After the auction Cooper filed a report that stated that after paying the outstanding mortgage, taxes and other expenses related to the foreclosure, $97,592 was left. The money should have been deposited with the Westchester County Commissioner of Finance.
But Cooper "allegedly did not deposit the surplus funds," DiFiore said.
"Instead (she) used the funds owed to the original home owner to pay personal and business expenses without the knowledge or permission of the original home owner," DiFiore said.
Cooper has been charged with felony grand larceny and faces up to 15 years in prison if convicted.
Lawyer Shelley Ann Rivera of East Haven, Conn., represented her aunt in several real estate and financial matters beginning in May of 2005. Rivera received a check at that time for $480,000, which were the proceeds of a house the aunt sold in Westchester County.
In August of last year Rivera received an additional $522,248 from the sale of another house in New York.
Rivera "held these monies in trust for Annette Rivera to be used in a subsequent real estate transaction," DiFiore said.
But in October, Rivera failed to provide her aunt with $860,000 needed to purchase a piece of property in Riverdale, N.Y.
DiFiore said after Rivera was confronted she could not account for the money and fled to Las Vegas. She was arrested in October and extradited to New York in late January.
Rivera is in the Westchester County Jail and faces up to 15 years in prison if convicted.
Lawyer Chase Caro also handled a real estate transaction. He allegedly received $470,143 from the Aug. 1 sale of a property owned by an elderly client. The client repeatedly asked Caro to turn over money owed on the sale, which after fees and other expenses totaled $310,000.

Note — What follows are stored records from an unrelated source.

Ga2Si4O11 in P-1 / GW (G0W0@r2SCAN) / calculated min. direct gap: 6.712 eV
Na2TeO4 in I-42m / HSE06 hybrid DFT / calculated min. direct gap: 4.915 eV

{"formula": "Ag₃FeCl₆", "sg": "P2₁/c, No. 14", "xc": "r²SCAN+U+rVV10", "formation energy from the elements [eV per atom]": -0.79}
{"formula": "KMnCoP₂", "sg": "P4/nmm, No. 129", "xc": "r2SCAN", "mean atomic volume [Å³ per atom]": 19.0}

Calculated properties

Formula & Space group & System & Method & Exfoliation energy in HSE06+TS [meV/Å²] \\
\hline
RhGeTe4 & C2/m & scheme: MBD-FI, parts: layers & HSE06+TS (on r2SCAN+rVV10's structures, with its gain from restacking) & 36.35 \\
Ta2Se & P4/nmm & scheme: MBD-FI, parts: layers & HSE06+TS (on r2SCAN+D4's structures) & 67.5 \\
{"formula": "PdTa₄S₈", "sg": "No. 194", "xc": "r²SCAN", "site moments (Pd) [μB]": 0.45}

Simulation summary

HSE06 on r²SCAN geometries gives a Zn atom (neighbours O at 1.96, 1.97, 1.97 and 2.08 Å; H at 1.73 Å; nearest metal Zn at 2.79 Å; 1.73 Å from the defect) at interstitial H (charge 0; as H on metal; nearest metals Zn at 1.7 Å, Zn at 1.8 Å, In at 2.4 Å, Zn at 2.5 Å and In at 3.2 Å) in amorphous InGaZnO<sub>4</sub> (remark: a learned potential made the glass; the isotropic part lacks core polarization; this form is never the stable one in HSE06) an a<sub>iso</sub>(⁶⁷Zn) of -42.8 MHz, a ⁶⁷Zn HFC tensor principal value of least magnitude of -30.2 MHz, a principal value of A(⁶⁷Zn) with the second-largest magnitude of -42.2 MHz and a principal ⁶⁷Zn HFCC (largest in magnitude) of -56.2 MHz.

r²SCAN predicts that a Zn atom (neighbours O at 2.01, 2.06 and 2.11 Å; nearest metal Zn at 2.92 Å; 2.1 Å from the defect) with the most spin in its sphere at an O vacancy (charge +1; the missing O was bonded to 4 Zn; nearest metals Zn at 1.8 Å, Zn at 2.1 Å, Zn at 2.3 Å, Zn at 2.5 Å and Zn at 3.4 Å) in amorphous ternary oxide containing gallium and zinc in a mole ratio of 1 to 5 (remark: not checked against measurements; a learned potential made the glass; the isotropic part lacks core polarization; this form is never the stable one in HSE06) has an a<sub>iso</sub>(⁶⁷Zn) of 298 MHz, a ⁶⁷Zn HFC tensor principal value of least magnitude of 289 MHz, a principal value of A(⁶⁷Zn) with the second-largest magnitude of 293 MHz and a principal ⁶⁷Zn HFCC (largest in magnitude) of 312 MHz.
Formula	Case	Method	Remark	Segregation energy at the most favorable segregation site, referenced to the lowest-energy bulk Cu site (negative means segregation is favorable) [eV]
N at the Σ9 (221)[1$\bar{1}$0] symmetric tilt boundary in face-centred cubic Cu	solute coverage of 1.3 nm⁻²	PBEsol	the same calculation in r2SCAN missed its lab check	-0.61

| compound | symmetry | theory | remark | result |
|---|---|---|---|---|
| Sr2Zn2BiSbF2 | P4mm | PET-MAD-S 1.6 (machine-learned potential) | doubtful: the cell is unstable against strain in DFT | compression modulus 48 GPa |
| Cs2TiF6 | P-3m1 | DFT (PBEsol) | - | calculated energy band gap 5.03 eV |
| CuNb | P4/mmm | BEEF-vdW | - | enthalpy of formation 0.10 eV per atom |
| CdPbSSe | P3m1 | TM | - | hole effective mass m_h* harmonically averaged over directions 0.803 m0 |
DFT results

Formula	Space group	Case	Functional	Remark	M<sub>tot</sub> per cell [μ_B]	Maximum local spin moment [μ_B]
K2Hg2SO3Cl4	P21/m	neutral S-on-Hg antisite (next to 2 Cl), 24-atom cell	LDA	doubtful: the moment doesn't fit the electron count, so bands are partly filled on this k-mesh	1.5	0.989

First-principles data

According to r²SCAN+rVV10, ErTlTe$_2$ in No. 166 has a crystal density of 7.78 g/cm^3 and a ΔE vs. competing phases of -51 meV/atom. In the lab, ErTlTe2 (R-3m) shows a density of 7.58 g/cm³ (α-NaFeO2 type, X-ray density). According to r2SCAN, RhZn$_5$Hg$_{12}$O$_{18}$ in No. 8 has a crystal density of 9.41 g/cm^3, a ΔE vs. competing phases of 156 meV/atom, a cohesive energy (E$_{coh}$) of 2.55 eV per atom and a Fermi-level density of states of 0.09 per eV per atom.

The (001) surface of BiAsS3 (Pnma) (19.5 Å film) was studied in r²SCAN, where its surface energy per unit area equals 0.16 J m-2. Within r²SCAN, the (110) surface of Cs2InCrI6 (Fm-3m) (8.3 Å film) (remark: not the ground state) is found to have a surface energy per unit area of 0.13 J m-2. As measured, LaGaO3 (Pnma) has a band gap of 4.4 eV. Within HSE, orthorhombic perovskite lanthanum gallium oxide is found to have a calculated energy band gap of 5.45 eV. BaAu2O2 (barium gold oxide) (I4_1/amd, tetragonal) was studied in HSE, where its calculated largest energy gap near the Fermi level equals 2.616 eV and its calculated highest occupied to lowest unoccupied eigenvalue gap equals 2.616 eV.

We ran r2SCAN+rVV10 with HSE06 band edges on pentatitanium trisilicide (0001) deposited on t-ZrO2(101) (remark: this method failed a lab check: a barrier's change between two metals on one substrate) and found that its electron barrier is 1.21 eV and its hole barrier is 4.49 eV. We ran r2SCAN with HSE06 band edges on hafnium oxide covered by Os3Ti (remark: a learned potential made the glass; doubtful) and found that its hole barrier is 3.73 eV. We ran r2SCAN+rVV10 on Ca3SiO(110) covered by lithium oxide (111) and found that its work of separation is 0.550 J/m², its shortest distance across is 2.43 Å and its interface dipole is -1.28 eV. We ran r2SCAN+rVV10 on lead selenide (111) covered by pentatitanium trisilicide (0001) and found that its shortest distance across is 2.44 Å and its interface dipole is -0.00492 eV. When ThCr2Si2-type LaCo2Si2 (I4/mmm, no. 139) is calculated with r2SCAN, the energy given off on taking up solid Cu is 0.00 eV per Cu atom and the mass that the first step takes up as Cu is 0.0 %. When titanium disilicide (010) [Cmcm] covered by chromium dioxide (100), fit 3 is calculated with r2SCAN+rVV10, the work of separation is 3.41 J/m², the shortest distance across is 1.76 Å and the contact potential is 2.57 eV. When silica covered by Pt3Al is calculated with r2SCAN (remark: a learned potential made the glass), the effective work function is 4.84 eV, the work function of the parted electrode is 5.13 eV and the unrelaxed work of separation is 0.465 J/m². We ran r2SCAN+rVV10 on sodium antimonide (0001) covered by copper germanium telluride (121), fit 2 and found that its shortest distance across is 2.66 Å and its interface dipole is 2.08 eV. When Cu2Mg7S8 (P-3m1, no. 164) is calculated with PBEsol, the net moment is 0.00 μB per atom. We ran r2SCAN on La2Zr2Cu2O (I4/mmm, no. 139) and found that its net moment is 0.00 μB per atom. We ran r2SCAN+rVV10 with HSE06 band edges on a bismuth selenide/phosphorene heterobilayer (remark: unreliable, as it has next to no gap) and found that its electron barrier from the lower sheet into the upper is -1.53 eV. When orthorhombic SrPbO3 (Pnma) is calculated with r2SCAN, the net moment is 0.00 μB per atom. We ran r2SCAN+rVV10 with HSE06 band edges on a rubidium chloride (100)/lead telluride (100) heterostructure and found that its valence offset (film less substrate) is -3.07 eV and its conduction offset (film less substrate) is 2.84 eV. We ran r2SCAN+rVV10 with HSE06 band edges on monolayer PtS2 on HfSiS (remark: this method failed a lab check: a barrier's change between two contacts, against spectra) and found that its electron barrier is 0.647 eV and its hole barrier is 2.00 eV. We ran r2SCAN+rVV10 with HSE06 band edges on a hexagonal molybdenum disulfide (0001)/tin niobate (100) heterostructure and found that its valence offset (film less substrate) is -0.0555 eV and its conduction offset (film less substrate) is -1.09 eV. When lead sulfide (100) covered by yttrium phosphide (100) is calculated with r2SCAN+rVV10, the shortest distance across is 2.74 Å and the interface dipole is -0.161 eV.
Q: What does EAM (force field) give for the (001) face of monoclinic Pt5Ag6 intermetallic (#12) (13.3 Å film)?
A: The surface energy is 1.43 J m-2.

Q: What does PET-OMat-S+D3(BJ) (machine-learned potential) give for the (010) face of monoclinic Sc4CoSb (scandium cobalt antimonide) (#15) (12.2 Å film)?
A: The surface energy is 1.02 J m-2.

Q: What does PET-OMat-S (machine-learned potential) give for the (110) face of tetragonal TiMoC (titanium molybdenum carbide) (#109) (4.5 Å film)?
A: The surface energy is 2.63 J m-2.

Task: estimate the GGA-PBEsol result for orthorhombic ordered Sn0.5Si0.5O2(010) surface (#65) (6.4 Å film).
Answer: surface energy 1.07 J m-2

Q: What does PET-OMat-S (machine-learned potential) give for the (100) face of tetragonal PtPd3Ni4 intermetallic (#139) (7.5 Å film)?
A: The surface energy is 1.84 J m-2.

Task: estimate the MACE-MPA-0+D3(BJ) (machine-learned potential) result for the (11-20) face of trigonal RbTlS (rubidium thallium sulfide) (#156) (4.3 Å film).
Answer: surface energy 0.32 J m-2

Task: estimate the HSE06 result for the (110) surface of ZrMoO4 (I41/amd) (3.5 Å film).
Answer: surface energy 1.05 J m-2

Task: estimate the HISS result for the (11-20) face of hexagonal TiMoAlC (titanium molybdenum aluminum carbide) (#186) (7.5 Å film) (remark: doubtful: it includes the strain energy of another functional's geometry).
Answer: surface energy 2.82 J m-2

DFT results

rhombohedral Y$_{6}$MoO$_{12}$ in R$\bar{3}$ | BLYP (remark: doubtful: it includes the strain energy of another functional's geometry) | ΔE$_{f}$: -3.48 eV/atom
triclinic C$_{20}$H$_{28}$Se$_{4}$ in P$\bar{1}$ | rVV10 | hole effective mass (harmonic mean over directions): 1.159 m₀
Fe2NiPd in P4/nmm | DFT (LDA) | ΔE$_{f}$: 0.03 eV/atom
tetragonal Sr$_{2}$Sc$_{2}$O$_{5}$ in P4/mmm | MS2 | calculated energy gap: 2.20 eV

Experimentally, GaAs (zincblende, F-43m) has a band gap of 1.42 eV (297 K, earlier measurement quoted from literature). Within HSE06, wurtzite gallium arsenide is found to have a calculated smallest direct gap of 1.012 eV.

First-principles data

InNbO4 (C2/c, monoclinic); HSE; mean nearest-neighbour (NN) distance of indium for a coordination number of 8 2.338 angstrom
Calculated properties

Ni2Ag2In5Bi (space group P3m1, no. 156) was studied in r²SCAN+rVV10, where its V/N equals 20.7 Å³/atom. Hf6SnBi2 (space group P-62c) was studied in DFT-PBEsol, where its transverse elastic wave velocity in the polycrystal equals 1.375 km s⁻¹ and its elastic Debye temperature θ_D equals 164.7 K.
Simulation summary

K₄Y₂Sb₂Se₇I in Cm, monoclinic (far pair) was studied in GGA-PBEsol (remark: doubtful), where its interaction energy of the pair (negative for attraction) equals -0.145 eV. Ta₅CdS₁₂ in P6̄2m, hexagonal (close pair) was studied in r2SCAN-L (remark: doubtful: it includes the strain energy of another functional's geometry), where its interaction energy of the pair (negative for attraction) equals 0.753 eV. Pd6Se7Cl in P21/m (middle pair) was studied in vdW-DF3-opt2 (remark: doubtful: it includes the strain energy of another functional's geometry), where its interaction energy of the pair (negative for attraction) equals 0.070 eV. AlPd₁₁Sn₄ in P4/mmm, tetragonal (middle pair) was studied in SevenNet-l3i5 (machine-learned potential), where its interaction energy of the pair (negative for attraction) equals 0.535 eV. Within r²SCAN, Ge₆Si₉Sb in P1, triclinic (middle pair) (remark: doubtful: the cell, or its vacuum, may be too small for this result) is found to have an interaction energy of the pair (negative for attraction) of 0.304 eV. Within DFT-LDA, NaGa5S9 in P1 (middle pair) (remark: doubtful: it includes the strain energy of another functional's geometry) is found to have an interaction energy of the pair (negative for attraction) of 0.316 eV. Within PET-OMAD-S (machine-learned potential), CaCu₄Al₇Pb in P1, triclinic (far pair) (remark: doubtful: the cells may differ in a second way, such as a distortion that only some of them made, so their differences needn't come from the stated change) is found to have an interaction energy of the pair (negative for attraction) of 0.052 eV. Ca₃Ti₅SbO₁₂ in Cm, monoclinic (close pair) was studied in r2SCAN+D3(BJ)-ATM (remark: doubtful: it includes the strain energy of another functional's geometry), where its interaction energy of the pair (negative for attraction) equals -1.163 eV. Zr₄IrPt₇Ag₄ in Immm, orthorhombic (middle pair) was studied in MS-B86bl (remark: doubtful: it includes the strain energy of another functional's geometry), where its interaction energy of the pair (negative for attraction) equals 0.021 eV. Y₇TaIr₆Au₂ in I4mm, tetragonal (close pair) was studied in HSE (remark: doubtful: it includes the strain energy of another functional's geometry), where its interaction energy of the pair (negative for attraction) equals -0.694 eV. In₈BiAs₉ in P1, triclinic (close pair) was studied in r²SCAN (remark: doubtful), where its interaction energy of the pair (negative for attraction) equals 0.016 eV. Within HSE, BeAl₆P₂As₅ in C2, monoclinic (middle pair) (remark: doubtful: it includes the strain energy of another functional's geometry) is found to have an interaction energy of the pair (negative for attraction) of -0.176 eV. Within HSE12, Mg₅Pt₂₀Zn₁₃Sn₂ in I4, tetragonal (close pair) (remark: doubtful: it includes the strain energy of another functional's geometry) is found to have an interaction energy of the pair (negative for attraction) of 0.214 eV. NaAl₁₁N₁₂ in R3, rhombohedral (far pair) was studied in PET-OMat-S (machine-learned potential) (remark: doubtful: the cell, or its vacuum, may be too small for this result), where its interaction energy of the pair (negative for attraction) equals -0.829 eV. Within r2SCAN+SOC, W₃AgRh₈ in P1, triclinic (far pair) (remark: doubtful: it includes the strain energy of another functional's geometry) is found to have an interaction energy of the pair (negative for attraction) of 0.013 eV. Within HISS, Ta₄Nb₂Si₂C₇P in Pm, monoclinic (close pair) (remark: doubtful: it includes the strain energy of another functional's geometry) is found to have an interaction energy of the pair (negative for attraction) of -4.058 eV.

Finally, on Nov. 28, Caro wrote the client a check for the amount -- but it bounced.
The "defendant instead used the funds owed to his client to pay the defendant's personal and business expenses," DiFiore said. Caro also faces up to 15 years behind bars.

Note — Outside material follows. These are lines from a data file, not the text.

Calculated properties

Formula & Symmetry & System & observed & Functional & Result \\
\hline
monoclinic Al2S3 (dialuminum trisulfide) & Cc, no. 9 & - & - & DFT-PBEsol & shear modulus (Hill average) 23.95 GPa; Young's modulus (Hill average) 58.01 GPa; Poisson's ratio (Hill average) 0.211; longitudinal speed of sound in a polycrystal 5.277 km/s; transverse speed of sound in a polycrystal 3.193 km/s \\
wurtzite ZnS & P63mc & - & C13 = 50.9 GPa, C33 = 140 GPa (single crystal, ultrasonic), C44 = 28.6 GPa, Poisson's ratio = 0.31 (single crystal); ZnS (sphalerite, F-43m): longitudinal speed of sound = 5.31 km/s (mean value for mineral), transverse speed of sound = 2.56 km/s (mean value for mineral) & DFT-PBEsol & elastic constant C13 46.91 GPa; elastic constant C33 148.2 GPa; elastic constant C44 28.36 GPa; Poisson's ratio (Hill average) 0.312; longitudinal speed of sound in a polycrystal 5.428 km/s; transverse speed of sound in a polycrystal 2.836 km/s \\
δ′-niobium(III) nitride & P63/mmc, no. 194 & -1.2% biaxial strain in the (0001) plane & unstrained NbN (phase not stated): resistivity = 60 μΩ cm (300 K, prepared by powder nitridation) & DFT (r2SCAN) & phonon-limited resistivity at 300 K 18 μΩ cm \\
GaAlN2 & P4/mmm & - & - & PET-OMat-S (machine-learned potential) & lowest optical phonon at the zone centre (negative if imaginary) 218.9 cm⁻¹; mean lattice thermal conductivity at 300 K 18.41 W/(m K); lattice thermal conductivity across the c axis at 300 K 20.29 W/(m K); lattice thermal conductivity along the c axis at 300 K 14.65 W/(m K); mean lattice thermal conductivity at 300 K with a single isotope of each element 18.53 W/(m K) \\
zinc-blende ZnSe & F-43m, no. 216 & - & volume = 22.76 Å³/atom (diffraction) & Stillinger-Weber (force field) & volume 23 Å³ per atom \\
clausthalite (lead monoselenide) & - & +0.75% biaxial strain in the (001) plane & - & GFN1-xTB (tight binding) & energy relative to the unstrained cell 2.586 meV/atom; mean in-plane stress, positive in tension 2.088 GPa \\
fluorite-type lutetium dihydride & - & at 4 GPa & LuH2 (cubic fluorite, Fm-3m) at ambient pressure: resistivity = 9.3 μΩ cm (295 K, four-probe resistivity) & DFT (r2SCAN) & phonon-limited resistivity at 300 K 13 μΩ cm \\
hexagonal HfZr3N4 & P-6m2, no. 187 & - & - & PET-MAD-S 1.6 (machine-learned potential) & volume 12 Å³ per atom \\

Computed values

When a neutral Se-on-S antisite (site 2 of 2) in Hf4S2Se5Te [P3m1] (48-atom cell) is calculated with HSEsol, the density of states within about 0.4 eV of the Fermi energy is 0.103 states/eV per atom.

When MoVSe4 [Pmma] is calculated with GGA-PBEsol (remark: doubtful: it includes the strain energy of another functional's geometry), the ΔHf is -0.66 eV/atom.

When a neutral Sc(Sr) center (site 2 of 2) in intermetallic Sr3ScIn12 [#123] (supercell size: 32 atoms) is calculated with GGA-PBEsol, the density of states within about 0.4 eV of the Fermi energy is 0.519 states/eV per atom.

We ran r²SCAN on a neutral H interstitial in Ti2Te [I4/mmm] (27-atom cell) and found that its density of states within about 0.4 eV of the Fermi energy is 0.787 states/eV per atom.

We ran r²SCAN+SOC on the (100) surface of LaY4P5 [Immm] (8.0 Å film) and found that its surface energy σ is 1.46 J/m².

We ran TASK on KClF6 [R-3] (remark: doubtful) and found that its me* is 4.29 m_e.

We ran HSE on Sr substituting for Ba in Ba4Sb3 [I-43d] (1 in 16) (remark: doubtful: it includes the strain energy of another functional's geometry) and found that its energy of substitution is 0.17 eV.

We ran r²SCAN on In substituting for Sn (site 1 of 3) in Sr2Cu3ZnSn4 [C222] (1 in 12) and found that its density of states within about 0.4 eV of the Fermi energy is 0.341 states/eV per atom.

When the intermetallic Hf4Ru3Ir(100) surface [#139] (4.6 Å thick film) is calculated with r²SCAN, the average nearest-neighbour interatomic distance is 2.636 Å, the separation of the film's two opposite outermost atomic planes is 2.244 Å and the minimum distance between any two atoms is 2.627 Å.

When Sn2In6Ag2AuCu5 [#42] is calculated with GGA-PBEsol (remark: doubtful), the density of states within about 0.4 eV of the Fermi energy is 0.303 states/eV per atom.

When the intermetallic MoCu5(110) surface [#123] (9.0 Å thick film) is calculated with r²SCAN, the workfunction is 4.39 eV.

When Co substituting for Pt in MnPt2Sn4 [R-3m] (1 in 8) is calculated with vdW-DF-C09, the density of states within about 0.4 eV of the Fermi energy is 0.421 states/eV per atom, the spin polarisation in the vicinity of the Fermi level is -12.44 %, the net spin magnetization integrated over the cell is 14.14 Bohr magnetons and the maximum site-projected spin moment is 3.563 Bohr magnetons.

{"compound": "gas-phase dissociative ionization e⁻ + TiCl3(NHtBu) → TiCl3⁺ + NHtBu + 2 e⁻", "method": "PBE0-D3(BJ)//ωB97X-D3(BJ)", "remark": "not checked against measurements", "thermodynamic energy threshold E_thr at 0 K [eV]": 12.23}
{"compound": "gas-phase dissociative electron attachment e⁻ + TeH(NMe2) → TeH⁻ + NMe2", "method": "r2SCAN-D4//ωB97X-D3(BJ)", "remark": "not checked against measurements", "thermodynamic energy threshold E_thr at 0 K [eV]": -0.55}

The next two cases involved lawyer who have been disbarred.
Robert Dell'Aquila was disbarred in 2001. But he didn't tell that to his client, who entrusted him with $90,668 from the sale of the client's home.
"At closing, Dell'Aquila in April, 2006, Dell'Aquila did not have the money to pay his client," DiFiore said. "He had taken the funds for his personal use."

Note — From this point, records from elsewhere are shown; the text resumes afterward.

Task: estimate the RPBE//rev-vdW-DF2 result for CH3C(O)2CHC(C)O on Mo(110) (remark: the same calculation in rev-vdW-DF2 missed its lab check).
Answer: formation energy w.r.t. CH4(g) + H2O(g) + H2(g) 5.63 eV

Q: What does DD-PBE0 give for the O-site F dopant in a-In2O3 (at an O site with original In–O bond lengths of 2.07, 2.08 and 2.14 Å, EF at the CBM, referenced to ½F2 and ½O2) (remark: a learned potential made the glass; not checked against measurements; one site in one model)?
A: The defect formation energy E^f[X^q] for q = +1 is -1.69 eV.

Task: estimate the RPBE//rev-vdW-DF2 result for Ti(N(CH3)2)2Cl adsorbed on Al-terminated γ-TiAl(110) (remark: the same calculation in rev-vdW-DF2 missed its lab check).
Answer: E_form (ref. Ti(s), CH4(g), NH3(g), HCl(g), H2(g)) 1.64 eV

Q: What does DFT-r2SCAN give for one F atom replacing one O atom in amorphous In-Zn oxide (In:Zn atomic ratio 5:1) (at an O site originally bonded to Zn at 2.04 Å, In at 2.27 Å, In at 2.32 Å, In at 2.43 Å, In at 2.53 Å, Fermi level at the conduction band minimum, against ½F2 and ½O2) (remark: a learned potential made the glass; not checked against measurements; one site in one model; in a larger cell the conduction band may take its electrons)?
A: The defect formation energy E^f[X^q] for q = -1 is 0.76 eV.

Q: What does r2SCAN+rVV10//rev-vdW-DF2 give for CH3CH adsorbed on Si-terminated Mo5Si3(110) (remark: the same calculation in rev-vdW-DF2 missed its lab check)?
A: The formation energy relative to CH4(g) and H2(g) is 1.27 eV.

Q: What does HISS give for N on O's site in amorphous InGaZnO4 (at an O site originally bonded to Ga at 1.86 Å, In at 2.17 Å, Zn at 2.18 Å, Zn at 2.19 Å, Fermi level at the conduction band minimum, against ½N2 and ½O2) (remark: a learned potential made the glass; not checked against measurements, and a related check on crystals missed; one site in one model)?
A: The defect formation energy E^f[X^q] for q = +1 is 5.42 eV and the defect formation energy E^f[X^q] for q = -1 is 3.56 eV.

Task: estimate the rev-vdW-DF2 result for CH2* on CoSi2(111) (Si-terminated) with 5.4 Cl per nm² pre-adsorbed (A = 1.12 nm²) (remark: this method missed its lab check on clean surfaces; the surface itself rearranges; the layer rearranges into a lower form than its reference).
Answer: formation energy relative to CH4(g) and H2(g) 0.71 eV and change in adsorption energy relative to the clean surface (positive = weaker binding) -0.08 eV

Q: What does optB88-vdW//rev-vdW-DF2 give for Rh(CH3)(CO)2 on Rh(111) (remark: the same calculation in rev-vdW-DF2 missed its lab check)?
A: The formation energy relative to Rh(s), CH4(g), H2O(g) and H2(g) is 2.84 eV.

The reaction GeH4(g) + Cl* → H* + GeH3Cl(g) (exchange with a surface group; the two bonds swap partners) at a surface Si atom on Cl-passivated Si(111) (1.15 nm² cell) was studied in HSE06-D3(BJ)//r²SCAN+rVV10 with a ωB97M-V cluster correction (remark: not checked against measurements), where its adsorption energy before reaction (negative if bound) equals -0.18 eV, its reaction energy (from the separated reactants to the separated products) equals 0.24 eV, its reaction energy (from the separated reactants to the adsorbed products, before desorption) equals -0.05 eV and its desorption energy of the gaseous product equals 0.30 eV.
Within HSE06-D3(BJ)//r²SCAN+rVV10, the reaction O-H* + Si(OEt)4 → O-Si(OEt)3* + EtOH (first ligand exchange) on alpha-cristobalite SiO2 (101) surface, single silanol coverage 4.9 /nm² (1.63 nm² cell) (remark: not checked against measurements) is found to have an adsorption energy before reaction (negative if bound) of -1.36 eV, a reaction energy (from the separated reactants to the separated products) of -1.00 eV, a reaction energy (from the separated reactants to the separated products, at the best site found) of -1.17 eV, a reaction energy (from the separated reactants to the adsorbed products, before desorption) of -1.52 eV and a desorption energy of the gaseous product of 0.51 eV.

1. cubic Sc2O3 (space group Ia-3), N migration by the vacancy mechanism, path: the lowest for long-range travel, on O's site, paired with a vacancy of O, charge +1: GGA-PBEsol (remark: not checked against measurements) migration barrier 1.43 eV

Dell'Aquila was arrested in August, but DiFiore's office recently discovered that Dell'Aquila defrauded three other clients out of $90,000.
He has recently pleaded guilty to felony grand larceny and ordered to pay $180,668 in restitution to his clients. When he is scheduled March 15 he faces up to 15 years in prison.
Finally, disbarred lawyer Matthew Neuren also failed to tell his clients that he was no longer permitted to practice law in New York. That didn't stop him from representing a couple who was trying to recover money from a home builder.
Neuren was successful in recovering $46,212. But instead of giving the money to his clients he took the check from the home builder and deposited into his personal checking account.
Not only did Neuren not tell the couple he had received the funds, but in June he accepted a payment of $1,250 "for his continued efforts to collect the already received money," DiFiore said.
Neuren pleaded guilty in January to defrauding the couple of nearly $49,000. He faces up to seven years in prison when sentenced on May 2.